[[ PAGE TEXT, beginning ]]

*This is part 1 of a series explaining what is Harmonic number and it's connection with Zeta
functions. The post is written as a Jupyter notebook with Julia kernel. You can download it
here.*

None

## Harmonic number¶

If you took some discrete math courses, you have probably seen this sum $$ \newcommand{\Bold}[1]{\mathbf{#1}}{\sum_{i=1}^{m} \frac{1}{i}} $$ This is called the $m$-th Harmonic number and is often written as $H_m$.

Why should we care? Well, for one thing, if there $10$ different coupons, and the type you can is uniform at random whenever you buy one, then on average you need to buy to get all of them is $$ \newcommand{\Bold}[1]{\mathbf{#1}}{\sum_{i=0}^{m-1} \frac{m}{m-i}} = m H_{m} $$ This is the famous coupon collectors problem 🎉️.

Let's see how we can compute and approximate this in Julia.
But first, Julia is not a CAS (computer algebra system).
But fortunately, we have `SymPy.jl`

.
It allows us to use `SymPy`

, a CAS written entirely in Python. A good source of learning to use `SymPy.jl`

is Symbolic math with julia.

[[ PAGE TEXT, end ]]

**YOUR OBJECTIVE**. According to the post on Harmonic numbers, in which language is SymPy entirely written?

[[ AVAILABLE DATA, beginning ]]

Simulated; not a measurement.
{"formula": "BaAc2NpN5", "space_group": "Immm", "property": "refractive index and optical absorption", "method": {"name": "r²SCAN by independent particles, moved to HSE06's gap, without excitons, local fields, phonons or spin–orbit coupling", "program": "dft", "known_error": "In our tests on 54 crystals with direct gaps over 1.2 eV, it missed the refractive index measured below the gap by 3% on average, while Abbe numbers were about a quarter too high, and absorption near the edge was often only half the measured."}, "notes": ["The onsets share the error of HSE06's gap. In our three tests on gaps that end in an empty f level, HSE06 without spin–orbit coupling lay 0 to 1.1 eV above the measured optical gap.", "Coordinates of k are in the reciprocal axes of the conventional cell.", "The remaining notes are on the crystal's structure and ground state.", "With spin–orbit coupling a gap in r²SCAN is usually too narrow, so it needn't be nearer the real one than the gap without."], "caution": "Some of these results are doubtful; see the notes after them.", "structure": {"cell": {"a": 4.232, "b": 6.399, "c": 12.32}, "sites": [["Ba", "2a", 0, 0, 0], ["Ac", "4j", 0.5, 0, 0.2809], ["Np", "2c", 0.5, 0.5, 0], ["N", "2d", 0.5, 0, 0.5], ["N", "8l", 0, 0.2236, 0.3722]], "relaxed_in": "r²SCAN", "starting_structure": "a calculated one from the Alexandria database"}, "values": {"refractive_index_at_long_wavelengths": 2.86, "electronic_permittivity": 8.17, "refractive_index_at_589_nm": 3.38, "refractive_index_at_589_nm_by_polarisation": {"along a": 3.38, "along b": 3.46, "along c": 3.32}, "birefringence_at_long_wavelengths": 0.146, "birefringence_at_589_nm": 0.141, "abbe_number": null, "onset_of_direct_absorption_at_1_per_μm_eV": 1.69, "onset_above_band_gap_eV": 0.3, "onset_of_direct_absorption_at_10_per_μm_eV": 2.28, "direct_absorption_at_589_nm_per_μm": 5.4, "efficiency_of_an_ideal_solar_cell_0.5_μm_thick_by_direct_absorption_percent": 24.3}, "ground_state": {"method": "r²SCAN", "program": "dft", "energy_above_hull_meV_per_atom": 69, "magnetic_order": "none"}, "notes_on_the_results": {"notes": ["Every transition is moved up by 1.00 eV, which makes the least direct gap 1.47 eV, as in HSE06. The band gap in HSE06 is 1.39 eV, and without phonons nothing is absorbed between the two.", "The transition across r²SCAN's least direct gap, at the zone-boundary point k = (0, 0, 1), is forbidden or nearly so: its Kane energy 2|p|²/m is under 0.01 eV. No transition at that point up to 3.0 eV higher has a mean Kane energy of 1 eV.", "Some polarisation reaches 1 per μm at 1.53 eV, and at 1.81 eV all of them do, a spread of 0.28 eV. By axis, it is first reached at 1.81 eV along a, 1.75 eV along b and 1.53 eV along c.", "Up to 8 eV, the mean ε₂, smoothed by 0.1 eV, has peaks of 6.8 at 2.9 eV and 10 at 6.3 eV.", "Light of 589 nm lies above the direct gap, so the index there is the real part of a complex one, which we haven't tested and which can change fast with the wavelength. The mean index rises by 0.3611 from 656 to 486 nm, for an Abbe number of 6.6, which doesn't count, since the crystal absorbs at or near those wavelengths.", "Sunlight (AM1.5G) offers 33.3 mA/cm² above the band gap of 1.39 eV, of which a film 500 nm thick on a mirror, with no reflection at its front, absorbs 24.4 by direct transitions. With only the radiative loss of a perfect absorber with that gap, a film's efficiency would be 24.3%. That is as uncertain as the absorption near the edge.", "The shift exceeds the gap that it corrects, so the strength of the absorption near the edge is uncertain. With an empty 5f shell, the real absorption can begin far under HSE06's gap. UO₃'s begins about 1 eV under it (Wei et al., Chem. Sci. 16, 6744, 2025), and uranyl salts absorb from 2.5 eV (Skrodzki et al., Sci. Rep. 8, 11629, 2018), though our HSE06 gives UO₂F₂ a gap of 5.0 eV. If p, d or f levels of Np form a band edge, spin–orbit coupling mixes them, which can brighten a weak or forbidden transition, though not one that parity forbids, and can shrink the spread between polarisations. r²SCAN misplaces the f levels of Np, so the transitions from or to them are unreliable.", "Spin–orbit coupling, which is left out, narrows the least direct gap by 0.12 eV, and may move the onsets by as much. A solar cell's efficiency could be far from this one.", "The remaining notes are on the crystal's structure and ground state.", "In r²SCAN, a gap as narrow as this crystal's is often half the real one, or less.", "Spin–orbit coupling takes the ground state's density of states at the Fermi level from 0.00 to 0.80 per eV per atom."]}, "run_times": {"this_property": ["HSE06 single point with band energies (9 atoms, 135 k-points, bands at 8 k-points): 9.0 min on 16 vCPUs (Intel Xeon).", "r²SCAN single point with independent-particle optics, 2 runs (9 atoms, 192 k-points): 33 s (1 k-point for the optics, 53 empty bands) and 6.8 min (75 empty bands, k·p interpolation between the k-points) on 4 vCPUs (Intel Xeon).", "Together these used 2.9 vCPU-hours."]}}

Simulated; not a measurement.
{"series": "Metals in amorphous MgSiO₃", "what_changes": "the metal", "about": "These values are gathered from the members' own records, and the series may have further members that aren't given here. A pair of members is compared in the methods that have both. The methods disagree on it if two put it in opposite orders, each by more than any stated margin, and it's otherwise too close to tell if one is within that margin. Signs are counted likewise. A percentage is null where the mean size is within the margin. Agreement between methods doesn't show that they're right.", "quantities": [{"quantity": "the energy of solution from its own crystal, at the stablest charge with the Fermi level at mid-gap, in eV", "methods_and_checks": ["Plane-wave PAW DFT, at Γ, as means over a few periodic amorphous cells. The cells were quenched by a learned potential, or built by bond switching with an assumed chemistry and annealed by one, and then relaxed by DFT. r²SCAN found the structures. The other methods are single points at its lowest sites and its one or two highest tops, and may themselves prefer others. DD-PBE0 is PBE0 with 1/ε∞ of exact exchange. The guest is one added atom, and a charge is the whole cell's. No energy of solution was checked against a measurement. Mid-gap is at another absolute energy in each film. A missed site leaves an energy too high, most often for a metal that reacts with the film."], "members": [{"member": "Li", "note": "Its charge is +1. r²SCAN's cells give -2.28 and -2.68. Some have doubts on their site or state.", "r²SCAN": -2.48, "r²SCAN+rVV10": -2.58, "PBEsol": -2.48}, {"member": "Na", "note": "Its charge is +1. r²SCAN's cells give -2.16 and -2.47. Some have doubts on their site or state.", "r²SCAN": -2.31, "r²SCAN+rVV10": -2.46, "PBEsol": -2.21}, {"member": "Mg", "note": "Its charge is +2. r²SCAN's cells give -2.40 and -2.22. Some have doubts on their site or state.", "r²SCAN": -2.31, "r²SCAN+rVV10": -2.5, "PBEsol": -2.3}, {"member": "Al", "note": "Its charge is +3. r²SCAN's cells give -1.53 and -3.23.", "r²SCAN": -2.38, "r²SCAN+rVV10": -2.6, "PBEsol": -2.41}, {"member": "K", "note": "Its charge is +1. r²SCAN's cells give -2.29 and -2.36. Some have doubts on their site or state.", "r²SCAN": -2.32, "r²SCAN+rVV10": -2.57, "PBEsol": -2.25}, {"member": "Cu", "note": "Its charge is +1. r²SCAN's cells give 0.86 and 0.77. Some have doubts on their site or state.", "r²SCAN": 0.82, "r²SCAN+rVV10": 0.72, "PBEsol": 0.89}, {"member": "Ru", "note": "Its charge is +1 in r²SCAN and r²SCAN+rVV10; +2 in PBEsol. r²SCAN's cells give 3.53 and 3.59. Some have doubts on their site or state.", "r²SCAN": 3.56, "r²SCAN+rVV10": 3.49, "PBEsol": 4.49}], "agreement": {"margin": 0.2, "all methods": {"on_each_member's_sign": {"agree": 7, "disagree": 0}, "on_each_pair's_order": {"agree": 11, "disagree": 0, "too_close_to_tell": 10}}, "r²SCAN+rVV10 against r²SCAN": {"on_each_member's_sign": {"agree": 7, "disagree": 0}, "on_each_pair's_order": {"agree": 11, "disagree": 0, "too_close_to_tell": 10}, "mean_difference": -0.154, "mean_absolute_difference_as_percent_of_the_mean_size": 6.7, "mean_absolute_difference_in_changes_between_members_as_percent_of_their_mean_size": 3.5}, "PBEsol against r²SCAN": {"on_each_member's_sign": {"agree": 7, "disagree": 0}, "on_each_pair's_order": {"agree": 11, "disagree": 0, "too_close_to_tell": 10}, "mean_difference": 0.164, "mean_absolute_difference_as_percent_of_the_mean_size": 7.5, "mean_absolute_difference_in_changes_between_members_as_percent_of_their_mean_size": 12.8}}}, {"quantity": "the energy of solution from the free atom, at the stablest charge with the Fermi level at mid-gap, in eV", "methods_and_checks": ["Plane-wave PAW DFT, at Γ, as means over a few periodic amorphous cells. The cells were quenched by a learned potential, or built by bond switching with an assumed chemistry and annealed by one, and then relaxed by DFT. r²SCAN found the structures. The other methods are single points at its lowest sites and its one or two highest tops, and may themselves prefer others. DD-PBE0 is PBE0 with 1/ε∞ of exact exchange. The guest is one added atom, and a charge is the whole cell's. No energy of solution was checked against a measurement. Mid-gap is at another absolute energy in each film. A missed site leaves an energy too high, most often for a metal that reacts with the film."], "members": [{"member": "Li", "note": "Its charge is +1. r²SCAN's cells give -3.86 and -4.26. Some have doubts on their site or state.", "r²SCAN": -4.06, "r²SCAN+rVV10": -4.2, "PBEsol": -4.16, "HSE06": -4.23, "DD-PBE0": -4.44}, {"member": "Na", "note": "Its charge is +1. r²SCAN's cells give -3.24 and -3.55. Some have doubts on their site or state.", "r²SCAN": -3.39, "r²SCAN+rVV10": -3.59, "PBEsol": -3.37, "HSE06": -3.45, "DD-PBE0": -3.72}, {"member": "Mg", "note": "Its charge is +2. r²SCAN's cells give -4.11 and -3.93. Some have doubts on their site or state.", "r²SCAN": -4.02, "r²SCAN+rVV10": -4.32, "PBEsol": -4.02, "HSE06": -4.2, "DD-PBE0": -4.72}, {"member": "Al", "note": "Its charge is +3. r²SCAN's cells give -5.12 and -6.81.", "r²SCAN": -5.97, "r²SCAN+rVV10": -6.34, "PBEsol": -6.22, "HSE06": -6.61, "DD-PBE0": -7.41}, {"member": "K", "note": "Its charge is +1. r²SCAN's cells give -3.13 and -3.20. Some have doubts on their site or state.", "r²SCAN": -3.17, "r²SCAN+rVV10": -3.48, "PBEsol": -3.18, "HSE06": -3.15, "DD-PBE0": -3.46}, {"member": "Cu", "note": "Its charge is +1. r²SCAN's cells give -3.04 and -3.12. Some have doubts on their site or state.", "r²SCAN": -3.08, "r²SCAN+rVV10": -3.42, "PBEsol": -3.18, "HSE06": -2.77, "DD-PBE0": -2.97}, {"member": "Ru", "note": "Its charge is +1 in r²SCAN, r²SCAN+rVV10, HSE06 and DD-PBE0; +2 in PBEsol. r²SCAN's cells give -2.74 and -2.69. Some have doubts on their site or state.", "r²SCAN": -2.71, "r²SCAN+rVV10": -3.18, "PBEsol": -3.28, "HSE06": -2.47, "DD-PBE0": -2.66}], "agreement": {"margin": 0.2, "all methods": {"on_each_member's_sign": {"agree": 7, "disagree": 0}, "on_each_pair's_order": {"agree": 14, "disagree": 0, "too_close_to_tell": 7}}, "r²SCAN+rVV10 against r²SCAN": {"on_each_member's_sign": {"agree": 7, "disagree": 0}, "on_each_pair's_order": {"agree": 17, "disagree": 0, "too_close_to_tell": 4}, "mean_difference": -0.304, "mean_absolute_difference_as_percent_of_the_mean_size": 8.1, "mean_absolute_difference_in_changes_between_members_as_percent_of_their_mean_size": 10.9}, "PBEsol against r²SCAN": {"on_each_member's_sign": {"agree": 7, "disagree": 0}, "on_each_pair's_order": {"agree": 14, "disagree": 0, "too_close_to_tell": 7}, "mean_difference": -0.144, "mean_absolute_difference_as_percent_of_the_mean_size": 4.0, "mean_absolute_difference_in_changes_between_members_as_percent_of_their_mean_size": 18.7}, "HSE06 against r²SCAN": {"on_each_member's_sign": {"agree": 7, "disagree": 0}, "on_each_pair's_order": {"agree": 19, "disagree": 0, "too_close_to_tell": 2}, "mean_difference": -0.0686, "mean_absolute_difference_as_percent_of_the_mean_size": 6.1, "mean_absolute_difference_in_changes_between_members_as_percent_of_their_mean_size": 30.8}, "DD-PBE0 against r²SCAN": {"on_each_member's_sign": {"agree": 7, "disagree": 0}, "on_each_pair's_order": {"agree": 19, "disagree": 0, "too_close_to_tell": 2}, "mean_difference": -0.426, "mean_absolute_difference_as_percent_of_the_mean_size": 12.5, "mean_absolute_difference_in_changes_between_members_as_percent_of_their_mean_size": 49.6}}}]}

[[ AVAILABLE DATA, end ]]

**TASK RESULT**. Python